Plato, UP geophysicist Douglas Jerolmack told the university’s newspaper Penn Today, is recognized as the first known person to have conceptualized the atom as a fundamental, indivisible unit.
“But that understanding was only conceptual; nothing about our modern understanding of atoms derives from what Plato told us,” Jerolmack said. The first modern atomic model was developed in 1913 by Danish physicist Niels Bohr.
‘This is either a mistake, or this is big’
The international team found more merit in Plato’s 2,500-year-old imaginings upon applying geometric models created by BME mathematician Gábor Domokos, who predicted that rocks naturally break down into cubic shapes.
“When we took this to Doug, he said: ‘This is either a mistake, or this is big,’” Domokos said, according to Penn Today. “We worked backward to understand the physics that results in these shapes.”
“This paper is the result of three years of serious thinking and work, but it comes back to one core idea,” Domokos said. “If you take a three-dimensional polyhedral shape, slice it randomly into two fragments and then slice these fragments, again and again, you get a vast number of different polyhedral shapes. But in an average sense, the resulting shape of the fragments is a cube.”
The real Earth is actually made up of Plato’s cubes
“The interesting thing here is that what we find with rock or earth, is that there is more than a conceptual lineage back to Plato. It turns out that Plato’s conception about the element earth being made up of cubes is, literally, the statistical average model for the real earth. And that is just mind-blowing,” Jerolmack said.

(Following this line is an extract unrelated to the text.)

Computed values

transition-state theory on optB88-vdW//r²SCAN+rVV10 (no better than guessing on published processes) gives the initial uptake of tetraisopropoxohafnium with no inhibitor on bare Mo(110) vs. a-SiO$_{2}$ (4.1 OH/nm²) (precursor partial pressure 10 Pa) (remark: r2SCAN+rVV10 missed its lab check on sticking probabilities; first steps on ideal surfaces, not a film's selectivity; one patch of a glass that a learned potential made; the slab has a lower form; this approach missed its lab check on selectivity; uptake on Mo(110) may be too high) a log10 of the uptake rate on Mo(110) over that on SiO2 (150 °C) of 0.0, a log10 of the uptake rate on Mo(110) over that on SiO2 (250 °C) of 0.0 and a log10 of the uptake rate on Mo(110) over that on SiO2 (350 °C) of 0.0.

The scientists offered possible reasons as to why Plato associated Earth with the cubic form without the aid of complex mathematical modeling.
“One thing we’ve speculated in our group is that quite possibly Plato looked at a rock outcrop and after processing or analyzing the image subconsciously in his mind, he conjectured that the average shape is something like a cube,” Jerolmack told Penn Today.
“Plato was very sensitive to geometry,” Domokos added. According to lore, the phrase “Let no one ignorant of geometry enter” was engraved at the door to Plato’s Academy. “His intuitions, backed by his broad thinking about science, may have led him to this idea about cubes.”
The basic question the scientists sought to answer was what shapes result when stone breaks into pieces. “Fragmentation is this ubiquitous process that is grinding down planetary materials,” Jerolmack said.
But the process the team discovered is not confined to the Earth. “The solar system is littered with ice and rocks that are ceaselessly smashing apart. This work gives us a signature of that process that we’ve never seen before.”
All the pieces of the broken object must fit together seamlessly. It turns out that only one of the five Platonic solids (polyhedrons with sides of equal lengths) occurs naturally: the cube.
To test Domokos’ models against reality, the researchers measured countless stone fragments. The cubic average prevailed regardless of whether the rocks studied had come from natural impacts or human action, or whether they were on Earth or in space.
The team also took geological outliers into account, such as the Giant’s Causeway in Northern Ireland. The geographic feature is known for its tall vertical stone columns, which were formed by cooling basalt. However, the scientists discounted this and other examples because they involved atypical chemical processes.
“The world is a messy place,” says Jerolmack. “Nine times out of 10, if a rock gets pulled apart or squeezed or sheared — and usually these forces are happening together — you end up with fragments which are, on average, cubic shapes. It’s only if you have a very special stress condition that you get something else. The Earth just doesn’t do this often.”